As you have no doubt read by now, I went to Spain last month. That’s why I took that break a few weeks ago, so I could go and have a good time without feeling the need to do a bunch of writing while I was dashing around a new city, trying to take in as many of the sights, sounds, and tastes as I could before I had to leave. Honestly, it was a pretty exhilerating trip, beyond the reasons I already wrote about in my two previous posts. There was so much good food, so many interesting buildings, such interesting history, and the infrastructure of a country that seems to actually care about it citizens is something I miss most of all. A functional subway system with timers until the next trains, a city full of cops who didn’t harrass people just for existing (at least not that I saw in my many nights about town, though I’m sure it still happens plenty), and roads that weren’t full of potholes. Most places in the US tend to feel like they’re beginning to crumble the instant you step out of the expensive, high-end neighborhoods, but even the literally crumbling buildings in Barcelona looked like someone was attending to them.
I’ll be the first to admit that I got a tourists perspective. I went to a lot of touristy places, got an eye full of interesting architecture, and mostly stuck to the parts of the town with an active nightlife. I didn’t really go anywhere that was “off the beaten path,” so much so that I felt tempted to write that the whole city felt like the beaten path thanks to how walkable it is. I’m sure there are parts of the city that aren’t being cared for or that are being cared for in ways that the original residents don’t care for (I knew that gentrification and tourism are problems much of the city is unhappy with before I even booked my plane tickets, thanks to my research), but I didn’t encounter them. I’m sure if I traveled further away from the city’s heart, I’d have run into them.
Still, it’s difficult not to marvel when you walk into a city that has a building as complex and beautiful as La Sagrada Familia just sitting in the middle of it. Sure, it’s still under construction (the death of the architect/designer, Antoni Gaudi, stymied the project for a long while) as they work to complete Gaudi’s vision, but it’s already pretty magnificent even with cranes gathered around it.

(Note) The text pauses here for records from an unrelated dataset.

DFT results

| Crystal | Space group | Theory | Bulk modulus [GPa] | lab value |
|---|---|---|---|---|
| Ti4MoC4 (titanium molybdenum carbide) | I4/m | PBEsol | 236 | - |
| CaMg3F8 (calcium magnesium fluoride) | Immm | r2SCAN | 93 | - |
| chalcopyrite zinc germanium phosphide | - | LDA | 89 | bulk modulus 79 GPa (energy-dispersive x-ray diffraction in a diamond anvil cell) |
| Ta4AlSi (tantalum aluminum silicide) | I422 | PBEsol | 208 | - |
| intermetallic Hf2RuZn | P4/mmm | PBEsol | 160 | - |
| RbTlIn2I2Cl2 | P2/m | HSE06 | 14 | - |
| Mo3S2Se3Te | Cm | rVV10 | 50 | - |
| RhAl3S6 (rhodium aluminum sulfide) | R-3 | SevenNet-l3i5+D3(BJ) (machine-learned potential) | 88 | - |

First-principles data

GGA-PBEsol run on tetragonal LaBC (#107), neutral vacancy on the C sublattice (V_C), 24 atoms/cell finished: density of states within about 0.4 eV of the Fermi level = 0.427 states/eV per atom
GGA-PBEsol run on trigonal TaNbWP₃ (#156) finished: density of states within about 0.4 eV of the Fermi level = 0.343 states/eV per atom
DFT results

zinc-blende SiGe [No. 216], vacancy-C pair (VGe–CSi), chemically ordered alloy; hybrid DFT (HSE06) (remark: C_Si–v_Ge(0) can rearrange into a lower defect; C_Si–v_Ge(-1) can rearrange into a lower defect); acceptor level (0/−1) above E_v 0.43 eV; acceptor level (0/−1) below E_c 0.66 eV
schafarzikite-type MgSb2O4, Sn on the Sb site (SnSb); hybrid DFT (HSE06) (remark: further charges may be stable); acceptor level (0/−1) above E_v 1.36 eV; acceptor level (0/−1) below E_c 2.07 eV
LiTa3O8 [C2/c], Mg on Li's site; r2SCAN with HSE06 band edges (remark: further charges may be stable); zero-phonon line for hole capture in charge state 0 4.68 eV
Fe1 Ir1 O6 Zn1(10-10) surface [No. 163], terminated by FeO2 (out of FeIrO4), with IrO2 (out of FeIrO4) and Zn2O4 beneath, from the bulk band edges; DFT (r2SCAN); E_vac − E_VBM 6.34 eV
NiMnxRh1−xF6 (x = 0.5) [No. 148], randomly mixed alloy; r2SCAN+U; average volume per atom 11.7 A^3/atom
Na3As-type Rb3Sb, Sn on the Sb site (SnSb); r2SCAN+rVV10 with HSE06 band edges; donor level (+1/0) above E_v 0.26 eV; donor level (+1/0) below E_c 0.39 eV
In1 Pd5 Se1(100) surface [No. 123], Pd2In-terminated, with Pd3Se beneath; DFT (r2SCAN); work function 4.22 eV
CuIn2PS2 [I-4m2], (100) surface, ending in CuIn2PS2 over CuIn2PS2; DFT (r2SCAN); out-of-plane displacement of outer copper atoms (positive away from the slab centre) -0.53 angstrom; out-of-plane displacement of outer indium atoms (positive away from the slab centre) -0.46 angstrom; out-of-plane displacement of outer phosphorus atoms (positive away from the slab centre) 0.34 angstrom
As2 La4 O3 S6(100) surface [No. 45], AsS-terminated, with S, S and La beneath; DFT (r2SCAN); E − E_VBM of occupied surface states 0.33 eV; directionally averaged tensile surface stress 0.2 N/m
Mg1 S4 Zn3 [No. 215], S-on-Zn antisite defect (SZn); hybrid DFT (HSE06); double donor level (+2/+1) above E_v 0.12 eV; double donor level (+2/+1) below E_c 3.45 eV; donor level (+1/0) above E_v 0.81 eV; donor level (+1/0) below E_c 2.76 eV; acceptor level (0/−1) above E_v 2.15 eV; acceptor level (0/−1) below E_c 1.42 eV
VxGe1−xO2 (x = 0.25) [No. 136], randomly mixed alloy; r2SCAN+U; average volume per atom 9.4 A^3/atom
monoclinic ZrO2 [No. 14], Nb-C pair (NbZr–CO); DFT (r2SCAN); minimum energy found with respect to the nearest pair for charge -1 and defect–defect distance 3.88 Å 0.97 eV; minimum energy found with respect to the nearest pair for charge -1 and defect–defect distance 4.05 Å 1.01 eV; minimum energy found with respect to the nearest pair for charge -1 and defect–defect distance 4.27 Å 1.01 eV; minimum energy found with respect to the nearest pair for charge -1 and defect–defect distance 4.4 Å 1.06 eV; minimum energy found with respect to the nearest pair for charge -1 and defect–defect distance 4.47 Å 0.99 eV; minimum energy found with respect to the nearest pair for charge -1 and defect–defect distance 4.52 Å 0.86 eV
First-principles data

Within r2SCAN+rVV10, PdPb2Se [R-3m] is found to have a total magnetic moment per atom of 0.00 μ_B/atom.

Within r2SCAN meta-GGA, tetragonal La₅PbSi₂O [P4/ncc] is found to have a total magnetic moment per atom of 0.00 μ_B/atom.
{"compound": "AgCl", "space_group": "P42/mnm", "system": "(100) surface, 3.5 Å film", "method": "HSE06+BSE", "binding energy of the lowest direct exciton [eV]": 1.666, "energy of the lowest bright exciton [eV]": 1.597}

{"formula": "triclinic B2 O3 S3 Sn1 Zr1", "sg": "P1, no. 1", "xc": "PBEsol", "volume per atom [Å³/atom]": 17}
{"formula": "InGaSTe", "sg": "Pm", "xc": "PBEsol", "remark": "doubtful", "low-frequency dielectric constant": 22}
{"formula": "W2IrPt", "sg": "P4/mmm", "xc": "r2SCAN", "volume per atom [Å³/atom]": 15}
{"formula": "orthorhombic Ca1 N3 Ti2", "sg": "Immm, no. 71", "xc": "HSE06", "Debye characteristic temperature from elastic data [K]": 736.0}
{"formula": "orthorhombic C1 N2 Nb2 W1", "sg": "Amm2, no. 38", "xc": "r2SCAN", "unit cell dimension a [Å]": 2.865, "unit-cell edge length b [Å]": 2.955, "cell parameter along the c axis [Å]": 15.29, "density ρ [g/cc]": 10.51, "mean NN distance [Å]": 2.198, "shortest C nearest-neighbour distance [Å]": 2.220}
{"formula": "tetragonal As1 Li1 Sr1", "sg": "P4/nmm, no. 129", "xc": "PBEsol", "computed band gap [eV]": 0.7}
{"formula": "rhombohedral barium carbodiimide (BaCN2)", "sg": "R-3m, no. 166", "case": "+0.5% biaxial strain in the (0001) plane", "xc": "HSE06", "unit cell dimension a [Å]": 4.319, "cell parameter along the c axis [Å]": 15.26, "density ρ [g/cc]": 3.584, "mean NN distance [Å]": 1.627, "shortest C nearest-neighbour distance [Å]": 1.230, "longest center-to-vertex distance in the C coordination polyhedron [Å]": 1.230, "lab value": "unstrained BaCN2 (orthorhombic, Pn21a or Pnma): density 3.11 g/cm³ (single crystal, X-ray density, X-ray diffraction)"}
{"formula": "orthorhombic Be1 S2 Se2 Zn3", "sg": "Amm2, no. 38", "xc": "r2SCAN", "me* [m0]": 0.22}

Then, once you step inside, you are greeted by one of the softest stone building interiors I’ve ever seen in my life. Sure, the pillars are covered in hard lines near the top, but the space between and below them is all gentle, inward curves as they stretch from the ground to the ceiling above. Each one of them appears soft as you walk by it near the base, only ever seeming to be made of stone when you view them from far away. That said, if you manage to visit during the right time in the morning or afternoon, as sunlight is streaming in through the stained glass, all the hard lines of the place soften as they effortless capture the multi-hued light pouring into the building.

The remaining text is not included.